| Title: | Faster K-Medoids Clustering Algorithms: FastPAM, FastCLARA, FastCLARANS |
|---|---|
| Description: | R wrappers of C++ implementation of Faster K-Medoids clustering algorithms (FastPAM, FastCLARA and FastCLARANS) proposed in Erich Schubert, Peter J. Rousseeuw 2019 <doi:10.1007/978-3-030-32047-8_16>. |
| Authors: | Xun Li [aut, cre] |
| Maintainer: | Xun Li <[email protected]> |
| License: | GPL (>= 2) |
| Version: | 1.6 |
| Built: | 2026-05-24 07:12:05 UTC |
| Source: | https://github.com/lixun910/fastkmedoids |
Clustering Large Applications (CLARA) with the improvements, to increase scalability in the number of clusters. This variant will also default to twice the sample size, to improve quality. (Schubert and Rousseeuw, 2019)

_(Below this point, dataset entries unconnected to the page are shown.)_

Surrogate-model predictions

Zn(10-10) grown on Sr3P2O8(01-15) was studied in estimated r²SCAN+rVV10 (remark: this method failed a lab check: work of separation), where its work of separation (WoS) equals 0.66 J/m².

K2NiF4-type Sr2TiO4(001) covered by Be(0001) was studied in estimated r²SCAN+rVV10 (remark: this method failed a lab check: a work of adhesion's change between two substrates), where its interfacial cleavage energy equals 1.12 J/m².

V(110) grown on SrIn2P2(10-10) was studied in estimated r²SCAN+rVV10 (remark: this method failed a lab check: work of separation), where its work of separation (WoS) equals 2.03 J/m².

Within estimated r²SCAN+rVV10, NiAl(111) grown on Nb3Al2C(110) is found to have a work of separation (WoS) of 4 J/m².

ZrB2(10-11) grown on NbBO4(110) was studied in estimated r²SCAN+rVV10 (remark: this method failed a lab check: work of separation), where its work of separation (WoS) equals 1.76 J/m².

Ti(10-10) grown on MgCN2(01-12) was studied in estimated r²SCAN+rVV10 (remark: this method failed a lab check: work of separation), where its work of separation (WoS) equals 1.4 J/m².

Zr(10-10) grown on Nb2GaC(10-10) was studied in estimated r²SCAN+rVV10, where its work of separation (WoS) equals 3.12 J/m².

Cmcm ZrSi2(021) on P63/mmc Lu(10-10) was studied in estimated r²SCAN+rVV10, where its work of separation (WoS) equals 3.47 J/m².

CoGe(100) grown on SnS2(0001) was studied in estimated r²SCAN+rVV10 (remark: this method failed a lab check: work of separation), where its work of separation (WoS) equals 0.93 J/m².

Within estimated r²SCAN+rVV10, Cu6Sn5(001) grown on Sc2S3(001) (remark: this method failed a lab check: work of separation) is found to have a work of separation (WoS) of 0.85 J/m².

Within estimated r²SCAN+rVV10, Im-3m Mo(110) on P63/mmc Ti2InN(0001) is found to have a work of separation (WoS) of 5.2 J/m².

TiH2(112) grown on Ti2AlC(0001) was studied in estimated r²SCAN+rVV10, where its work of separation (WoS) equals 3.06 J/m².

Within estimated r²SCAN+rVV10, ZrB12(100) grown on BaI2(100) (remark: this method failed a lab check: work of separation) is found to have a work of separation (WoS) of 0.53 J/m².

Pa(110) grown on YZn(111) was studied in estimated r²SCAN+rVV10, where its work of separation (WoS) equals 2.73 J/m².

Sb(0001) on ZnF2(100) (rutile structure) was studied in estimated r²SCAN+rVV10 (remark: this method has passed no lab check, and failed one on pairs that react), where its interfacial cleavage energy equals 0.27 J/m².

PdCu3(100) grown on NiO(100) was studied in estimated r²SCAN+rVV10 (remark: this method failed a lab check: work of separation), where its work of separation (WoS) equals 1.35 J/m².

Within estimated r²SCAN+rVV10, orthorhombic perovskite-type CaZrO3(001) covered by Cu(001) (remark: this method failed a lab check: a work of adhesion's change between two substrates) is found to have an interfacial cleavage energy of 1.14 J/m².

WB2(10-12) grown on Cu(110) was studied in estimated r²SCAN+rVV10, where its work of separation (WoS) equals 3.34 J/m².

Within estimated r²SCAN+rVV10, Cr3C(010) grown on ErMg(111) is found to have a work of separation (WoS) of 3.81 J/m².

Within estimated r²SCAN+rVV10, rhombohedral Al2O3(0001) grown on CaMg2Sb2(10-11) is found to have a work of separation (WoS) of 1.49 J/m².

Pd(110) grown on LaYO3(001) was studied in estimated r²SCAN+rVV10 (remark: this method failed a lab check: work of separation), where its work of separation (WoS) equals 1.69 J/m².

Within estimated r²SCAN+rVV10, YOF(01-12) grown on KLaO2(0001) is found to have a work of separation (WoS) of 0.39 J/m².

Within estimated r²SCAN+rVV10, BaS(100) grown on RuAs2(101) is found to have a work of separation (WoS) of 0.78 J/m².

VSi-terminated A15-type V3Si(001) covered by Ca(001) was studied in estimated r²SCAN+rVV10 (remark: this method has passed no lab check, and failed one on pairs that react), where its interfacial cleavage energy equals 2.29 J/m².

fastclara( rdist, n, k, maxiter = 0L, initializer = "LAB", fasttol = 1, numsamples = 5L, sampling = 0.25, independent = FALSE, seed = 123456789L )fastclara( rdist, n, k, maxiter = 0L, initializer = "LAB", fasttol = 1, numsamples = 5L, sampling = 0.25, independent = FALSE, seed = 123456789L )
rdist |
The distance matrix (lower triangular matrix, column wise storage) |
n |
The number of observations |
k |
The number of clusters to produce |
maxiter |
The maximum number of iterations (default: 0) |
initializer |
Initializer: either "BUILD" (used in classic PAM) or "LAB" (linear approximative BUILD) |
fasttol |
Tolerance for fast swapping behavior (may perform worse swaps). Default: 1.0, which means to perform any additional swap that gives an improvement. When set to 0, it will only execute an additional swap if it appears to be independent (i.e., the improvements resulting from the swap have not decreased when the first swap was executed). |
numsamples |
Number of samples to draw (i.e. iterations). Default: 5 |
sampling |
Sampling rate. Default value: 80 + 4*k. (see Schubert and Rousseeuw, 2019) If less than 1, it is considered to be a relative value. e.g. N*0.10 |
independent |
NOT Keep the previous medoids in the next sample. Default: FALSE |
seed |
Seed for random number generator. Default: 123456789 |
KMedoids S4 class
Erich Schubert, Peter J. Rousseeuw "Faster k-Medoids Clustering: Improving the PAM, CLARA, and CLARANS Algorithms" 2019 https://arxiv.org/abs/1810.05691
A faster variation of CLARANS, that can explore O(k) as many swaps at a similar cost by considering all medoids for each candidate non-medoid. Since this means sampling fewer non-medoids, we suggest to increase the subsampling rate slightly to get higher quality than CLARANS, at better runtime. (Schubert and Rousseeuw, 2019)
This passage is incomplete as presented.